Talent, dating, renovation and cooking shows imitate sport’s exploitation of this uncertainty principle. Live sport attracts both the people who love it and the mildly curious in common pursuit of finding out how it all turned out.

Even prime minister Tony Abbott got in on the summer game’s popularity. AAP/Brendon Thorne

Sport compulsively generates its narratives, plots, characters and ethical dilemmas. But its continuously declared “massive” moments unfolding in real time must, in most cases, be forgotten instantly. In a five-day Ashes test, for example, at least 2700 largely unmemorable balls are scheduled to be bowled over a minimum 30 hours of play.

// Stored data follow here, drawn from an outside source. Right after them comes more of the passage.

First-principles data

Calculations on chemical (antisite) disorder in RuSi [Pm3̄m, No. 221] (long-range order parameter 0.91, where 1 is ordered and 0 random, atoms at rest, averaged over directions) with PBEsol + Kubo-Greenwood (remark: not checked against measurements) yield a residual resistivity of 113 μΩ cm.

Calculations on the reaction HCl(g) → HCl(surface, split or whole) on 4H-SiC(0001), with one H on each top Si atom, after adsorbing 4.1 HCl per nm² (0.98 nm² cell) with rev-vdW-DF2//r2SCAN+rVV10 (remark: r2SCAN+rVV10 missed its lab check on metals; a rebuilt layer, which a real surface needn't reach; on the hexagonally stacked one of this polytype's two terraces) yield a mean reaction energy (from zero up to this coverage) of -0.52 eV and a mean reaction energy (from 3.1 per nm² up to this coverage) of -0.67 eV.

With transition-state theory on r2SCAN+rVV10, we obtain for the reaction OH* + iPrOH → OiPr* + H2O (iPrOH = isopropanol) on amorphous HfO₂ with 6.7×10¹⁴ OH/cm² (1.19 nm² cell, gas at 10 Pa) (remark: this method missed its lab check on sticking probabilities; one patch of a glass that a learned potential made) a Arrhenius activation energy of the reaction from the adsorbed state (250 °C) of 0.44 eV, a log10 of the prefactor of the reaction from the adsorbed state in s⁻¹ (250 °C) of 12.8, a log10 of the rate constant of the reaction from the adsorbed state in s⁻¹ (250 °C) of 8.5, a log10 of the reverse rate constant in s⁻¹ (250 °C) of 9.8 and a log10 of the reaction probability per collision (250 °C) of -0.4.

With HISS, we obtain for an O vacancy with 2 neighboring O replaced by 2 N, near the a-Al₂O₃/a-InGaZnO₄ interface (1.2 Å into the amorphous Al2O3 from interface 1) (remark: one site in one model; shallow levels aren't counted; the defect moves or rebonds away from this site; includes a wider rearrangement of the stack) a stable charge with the Fermi level at the VBM of amorphous InGaZnO4 of 4 e and a stable charge with the Fermi level at the CBM of amorphous InGaZnO4 of 0.00 e.

With transition-state theory on r2SCAN+rVV10 with PBEsol's prefactor, we obtain for one Ti adatom at the A step of Ru(0001), the step with a square microfacet (remark: this method missed its lab check on barriers; the slab's magnetism may be an artefact) a rate per path of hopping along the step's foot (25 °C) of 53 s⁻¹, a rate per path of hopping along the step's foot (100 °C) of 8300 s⁻¹, a rate per path of hopping along the step's foot (250 °C) of 2.7e+06 s⁻¹ and a rate per path of hopping along the step's foot (400 °C) of 6.5e+07 s⁻¹.

With DFT (r2SCAN), we obtain for In at the Σ13 (320)[001] symmetric tilt grain boundary in fcc Cu (most stable site, one solute atom per 0.69 nm²) a shortest In-Cu distance from the solute of 2.71 Å, a Bader charge of the In solute of 0.46 e and a Voronoi volume of the In solute of 14.7 Å³.

Calculations on the gas-phase reaction TeH(tBu) → Te + isobutane with r2SCAN-D4//PBE0-D3(BJ) (remark: not checked against measurements; spin-orbit coupling is treated only roughly) yield a reaction enthalpy at 298 K of 74.5 kJ/mol.

With HSE06-D3(BJ)//r2SCAN+rVV10 with a ωB97M-V cluster correction, we obtain for the reaction N-H* + GaMe3 → N-GaMe2* + CH4 (first ligand exchange) on Si(100)-(2×1) fully terminated by H–Si–Si–NH₂ dimers, all oriented the same way along the row (1.18 nm² cell) (remark: r2SCAN+rVV10 missed its lab check on barriers) an activation barrier (from the adsorbed state) of 1.46 eV, a transition-state energy (relative to the separated reactants) of 0.44 eV, a reverse barrier (from the adsorbed products) of 2.08 eV and an overall barrier (largest rise from any state to a later one, desorption included) of 1.46 eV.

Calculations on monoclinic P21/c Hf₀.₅Zr₀.₅O₂ with 6.25% anion-site N doping and 3.12% of O sites vacant for charge compensation (stress-free, one quasi-random Hf16Zr16O58N4 cell) with r2SCAN+rVV10 (remark: not checked against measurements) yield a mean optical permittivity of 4.86.

Calculations on an isolated neutral Sr–Sr atom pair (lowest electronic state found, spin-unrestricted) with scalar-relativistic r2SCAN yield an expectation value of S² (1.3 Å apart) of 1.00, an expectation value of S² (1.4 Å apart) of 1.00, an expectation value of S² (1.5 Å apart) of 2.10, an expectation value of S² (1.6 Å apart) of 2.01, an expectation value of S² (1.8 Å apart) of 2.02 and an expectation value of S² (2 Å apart) of 2.02.

With r2SCAN+rVV10, we obtain for a pseudomorphic Ta overlayer on bare WC(0001)-W (3 monolayers) a work function of 5.09 eV, a shortest distance from the first layer to substrate W of 2.80 Å, a Bader charge per atom of the first layer of 0.18 e, a magnitude of the top layer's Hirshfeld spin moment per atom of 0.00 μB and a top layer's d-band centre relative to the Fermi level of 1.22 eV.

Calculations on an In atom (neighbours O at 2.06, 2.09, 2.12, 2.17 and 2.29 Å; nearest metal In at 3.00 Å; 2.29 Å from the defect) at an O vacancy (charge +1; the missing O was bonded to 2 In and 2 Zn; nearest metals In at 2.3 Å, In at 2.3 Å, Zn at 2.7 Å, Zn at 3.1 Å and In at 3.7 Å) in non-crystalline In–Ga–Zn oxide with [In]:[Ga]:[Zn] = 2:1:2 with DFT (r2SCAN) (remark: not checked against measurements; a learned potential made the glass; it may ionize in a larger cell; this method's Ga and In couplings were 30 to 70% too small in two measured radicals; the isotropic part lacks core polarization; this form is never the stable one in HSE06) yield an isotropic ¹¹⁵In hyperfine coupling of 253 MHz, a principal ¹¹⁵In hyperfine value (smallest in size) of 248 MHz, a principal ¹¹⁵In hyperfine value (middle in size) of 249 MHz and a principal ¹¹⁵In hyperfine value (largest in size) of 262 MHz.

With r2SCAN on r2SCAN+rVV10 geometries, we obtain for a surface Si atom (bonded to Si and 2 Ge, and to Cl of the adsorbate; 0.4 Å below the adsorbate-free surface's top heavy atom) beside reacted MoO2Cl2 (split into ClMoO2 (on Ge and Si) and Cl (on Si)) on uncovered (100) face of Si₀.₅Ge₀.₅, reconstructed into asymmetric dimers with primitive (2×2) periodicity (coverage 0.82 per nm²) (remark: one random arrangement of the alloy; other products may be lower) a Bader charge of Si (ground state) of 0.85 e and a Bader charge of Si (with the core hole, counting its charge) of -0.15 e.

With DFT (r2SCAN), we obtain for an O atom (bonded to 2 In and 1 Ga; 3.87 Å from the defect) at interstitial H (charge +1; as a hydroxyl; nearest metals Ga at 2.4 Å, Ga at 2.5 Å, In at 2.5 Å, In at 2.6 Å and Zn at 3.3 Å) in am-InGaZnO₄ (remark: such values missed their lab check; a learned potential made the glass) a quadrupole coupling C_Q of ¹⁷O of -4.15 MHz and a field-gradient asymmetry η of 0.87.

With ωB97X-D3(BJ), we obtain for the transition state of the gas-phase protolysis Mo(CH2CHCH2)Cp(CO)2 + HCOOH → Mo(HCOO)Cp(CO)2 + CH3CHCH2 (singlet path) a H-C distance (forming bond) of 1.26 Å and a H-C Mayer bond order (forming bond) of 0.51.

With DFT (r2SCAN), we obtain for WSi₂ [I4/mmm, No. 139] (C11b structure, in tension along [110], other stresses relaxed) (remark: past the first instability in r2SCAN) a transverse strain (along [001], at 27.5% tensile strain) of -1.4 %.

With DFT (r2SCAN), we obtain for an additional tantalum atom in the amorphous Cu₅₀Ta₅₀ matrix (relaxed from the largest voids, mean over sites) (remark: a learned potential made the glass) a Bader charge of Ta (at the easiest hop's saddle) of 0.52 e, a Bader volume of Ta (at the easiest hop's saddle) of 16.4 Å³, a magnetic moment of Ta (at the easiest hop's saddle) of 0.0 μB and a distance from Ta to its nearest atom (at the easiest hop's saddle) of 2.48 Å.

Sport is vital to the economics of both free-to-air and pay television, invoking the fifth Ashes lesson that, in an echo of sport philosophers Roy Slaven and H.G. Nelson, there is far too little sport on television.

The match made in heaven that is television and sport has rarely been more conspicuous than when the Ashes coverage on Nine almost overlapped with the T20 Big Bash League (BBL) on Ten. On those days, 12 free TV hours were allocated to cricket, leaving only a few spare minutes on the screen of dreams to switch channels.

Both broadcasts were popular, with over 1.7 million metropolitan viewers tuning into one session of the third Ashes test in Perth, and the early BBL games receiving five-city metro audiences of more than 800,000.

During and after the Ashes, 35 televised BBL games lead up to the final on February 7, supplemented by five one-day internationals and three men’s and women’s Twenty20 double headers. This is not to mention all the other coverage on subscription TV, online, mobile, radio and print platforms that cover these and sundry other sport events.

It will be dispiriting news for the sport-resistant that there are several billion reasons with dollar signs attached that media (especially television) and sport will continue to cling to each other for survival like sailors in storm-tossed Sydney-Hobart yacht races.

For those for whom sport is the staff of life, A-League football and 24-sport pay TV sport channels will sustain them until the Australian Open tennis tournament negotiates the awkward transition to coverage in all media of pre-season tournaments for Australian rules and rugby league.

Here endeth the sixth and final salutary Ashes lesson: that the only foolproof escape from media sport is an isolation tank.